Eventually swallowed up by a nation-state called Germany, Ulm is now adopting Europe's new currency.
Many residents looked forward to the switch, but for others it was a traumatic change they were never asked to vote on.
To win converts here and elsewhere, German officials took their "euro road show" around the country in late 2001, trying to calm concerns of their countrymen reluctant to give up their beloved Deutsch marks.
They explained how the switch would work -- how the euro, to which the Deutsch mark has been tied for several years, had already been boosting Germany in a vast, new single economy bigger than the United States.
But to many here in Ulm, especially older residents, the Deutsch mark is a powerful symbol of the world's third-biggest economy, rebuilt from the ashes of a shattered postwar nation.
Even the young folk asked, "Why a confusing switch from something proven?"
Officials insisted it would be simple.

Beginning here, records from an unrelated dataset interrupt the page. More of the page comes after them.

Si 6.696 0.455 8.708
N 6.376 2.136 8.84
Si 2.89 3.427 8.774
Si 9.291 9.658 8.783
Si 8.696 4.95 8.914
N 7.897 8.588 8.904
N 9.094 3.269 8.985
N 3.942 4.813 9.137
N 2.371 7.853 9.543
Si 2.257 0.797 9.614
N 0.537 1.139 9.563
Si 3.479 9.263 9.638
Si 7.496 3.031 9.837
N 9.797 5.967 9.783
N 7.276 4.744 9.897
N 3.074 2.262 9.998
N 4.983 8.657 10.041
Si 6.645 8.915 10.037
Si 6.416 6.2 10.217
N 7.103 10.528 10.348
N 9.649 10.523 10.311
Si 3.914 5.086 10.823
N 3.412 10.564 10.808
Si 10.526 0.27 10.904
Si 1.969 7.058 11.107
N 7.011 7.596 11.107
N 4.999 6.279 11.231
N 2.293 5.329 11.288
Si 10.032 5.751 11.443
N 7.787 2.461 11.456
Si 8.431 10.334 11.507
Si 3.653 2.439 11.623
N 4.635 3.783 11.598
Si 4.721 7.935 11.635
N 0.959 9.682 11.622
N 10.509 4.108 11.785
N 11.112 7.052 11.753
N 3.038 7.982 12.148
N 4.747 1.252 12.224
N 10.481 1.36 12.276
Si 9.432 2.771 12.269
Si 4.378 10.693 12.255
Si 1.424 4.225 12.38
Si 10.626 8.57 12.42
N 8.946 8.852 12.351
Si 6.454 1.765 12.536
H 5.099 4.024 12.466
N 8.755 6.045 12.536
N 2.227 2.686 12.594
Si 7.891 7.504 12.561
N 5.251 9.249 12.689
Si 2.141 9.354 12.844
N 7.412 0.398 12.893
H 8.47 5.266 13.119
Si 1.265 1.371 13.254
N 2.957 10.814 13.317
H 4.995 9.046 13.659
H 7.867 10.672 13.708
N 6.19 2.839 13.841
N 9.026 3.26 13.89
N 0.856 8.784 13.873
N 1.287 4.845 13.996
N 7.009 7.363 14.027
H 1.009 5.816 14.064
H 6.876 3.499 14.166
H 9.819 3.712 14.339
H 5.341 2.795 14.38
H 6.458 8.095 14.44
H 8.623 2.557 14.498
H 3.11 6.908 14.52
H 2.088 4.681 14.591
H 0.953 8.101 14.61
H 7.465 6.822 14.747
N 0.813 1.614 14.875
H 10.602 1.888 15.106
H 6.584 10.165 15.122
H 5.251 5.936 15.244
H 2.78 1.605 15.525
C 3.481 7.116 15.526
O 4.121 8.403 15.464
H 1.711 10.12 15.817
C 1.785 1.813 15.931
C 4.445 6.038 15.972
H 3.923 5.08 16.05
H 6.498 1.529 16.151
H 2.622 7.165 16.209
C 6.414 10.344 16.19
H 1.789 2.859 16.274
O 5.038 10.693 16.361
H 7.761 0.341 16.51
C 6.714 0.603 16.685
H 6.636 9.409 16.72
Si 3.927 9.527 16.651
C 2.23 10.264 16.77
H 4.864 6.28 16.949
C 1.545 0.901 17.136
H 0.546 1.116 17.533
H 1.679 9.663 17.503
H 6.572 0.767 17.755
H 2.257 1.171 17.924
O 4.29 8.694 18.025
H 4.555 0.186 19.151
C 4.061 9.184 19.34
H 3.077 9.667 19.399
H 6.125 9.675 19.711
C 5.144 10.148 19.78
H 4.035 8.312 20
H 4.982 10.457 20.815

Cu 7.162 -1.52 7.618
Cu 5.374 5.852 7.619
Cu 1.797 0.186 8.033
Cu 5.374 0.186 8.034
Cu 8.949 0.186 8.034
Cu 5.373 -5.397 8.531
Cu 3.585 1.975 8.532
Cu 7.161 1.974 8.532
Cu 3.586 -3.643 8.949
Cu 7.161 -3.643 8.948
Cu 5.373 3.728 8.949
Cu 1.799 -1.919 9.368
Cu 5.375 -1.919 9.368
Cu 8.95 -1.918 9.368
Cu 3.586 -0.198 9.806
Cu 7.162 -0.198 9.807
Cu 5.373 7.174 9.807
Cu 1.798 1.531 10.246
Cu 5.373 1.531 10.246
Cu 8.949 1.531 10.246
Cu 5.374 -4.104 10.68
Cu 3.586 3.268 10.68
Cu 7.162 3.268 10.68
Cu 3.585 -2.371 11.111
Cu 7.161 -2.372 11.111
Cu 5.373 5 11.111
Cu 1.796 -0.638 11.544
Cu 5.372 -0.638 11.545
Cu 8.947 -0.638 11.545
Cu 5.37 -6.272 11.992
Cu 3.583 1.099 11.991
Cu 7.158 1.099 11.99
Cu 3.582 -4.542 12.422
Cu 7.158 -4.542 12.422
Cu 5.37 2.83 12.421
Cu 5.368 -2.814 12.843
Cu 3.581 4.557 12.843
Cu 7.157 4.558 12.842
Cu 3.58 -1.082 13.274
Cu 7.156 -1.082 13.274
Cu 5.368 6.289 13.275
Cu 1.792 0.66 13.717
Cu 5.367 0.661 13.717
Cu 8.942 0.661 13.717
Cu 5.367 -4.961 14.173
Cu 3.58 2.41 14.172
Cu 7.155 2.411 14.173
Cu 3.578 -3.241 14.591
Cu 7.154 -3.241 14.59
Cu 5.367 4.13 14.591
Cu 1.79 -1.539 15.009
Cu 5.366 -1.539 15.008
Cu 8.942 -1.539 15.008
Cu 5.365 -7.165 15.417
Cu 3.578 0.205 15.417
Cu 7.153 0.206 15.417
Cu 1.79 2.017 15.877
Cu 5.365 2.017 15.879
Cu 8.941 2.017 15.879
Cu 5.365 -3.649 16.419
Cu 3.577 3.723 16.419
Cu 7.152 3.723 16.422
Cu 5.365 -3.641 20.822
Cu 3.577 3.73 20.822
Cu 7.152 3.731 20.819
Cu 1.789 2.024 21.355
Cu 5.362 2.026 21.357
Cu 8.946 2.026 21.356
Cu 5.366 -7.158 21.822
Cu 3.576 0.213 21.82
Cu 7.152 0.214 21.817
Cu 1.79 -1.529 22.235
Cu 5.366 -1.532 22.236
Cu 8.94 -1.53 22.236
Cu 7.154 -3.234 22.65
Cu 3.579 -3.23 22.651
Cu 5.363 4.142 22.651
Cu 7.154 2.421 23.045
Cu 5.369 -4.948 23.067
Cu 3.575 2.422 23.065
Cu 1.792 0.676 23.519
Cu 5.365 0.67 23.513
Cu 8.943 0.671 23.514
Cu 3.583 -1.075 23.973
Cu 7.154 -1.078 23.968
Cu 5.365 6.299 23.972
Cu 5.374 -2.804 24.408
Cu 3.576 4.567 24.407
Cu 7.155 4.559 24.398
Cu 3.577 -4.524 24.809
Cu 7.158 -4.519 24.825
Cu 5.37 2.847 24.807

Prices, paychecks and bank accounts convert at precisely 1.95583 marks to the euro -- almost 2-1. But many remained concerned.
A 2001 poll showed more than one-fourth of Germans surveyed were fearful of the euro. Many in Ulm were worried what effect the switch would have on the price of basic goods.
One tool officials used in their effort to win over eurosceptics was a bag of shredded Deutsch marks. Like any other currency, it's only paper.
Sometimes, though, all this euro-proselytising may have seemed like a losing battle.
"Of course it's difficult to convey information about something which we are only talking about, and which is abstract," Angela Joosten of the Euro Action Group said ahead of the January 1, 2002, euro rollout.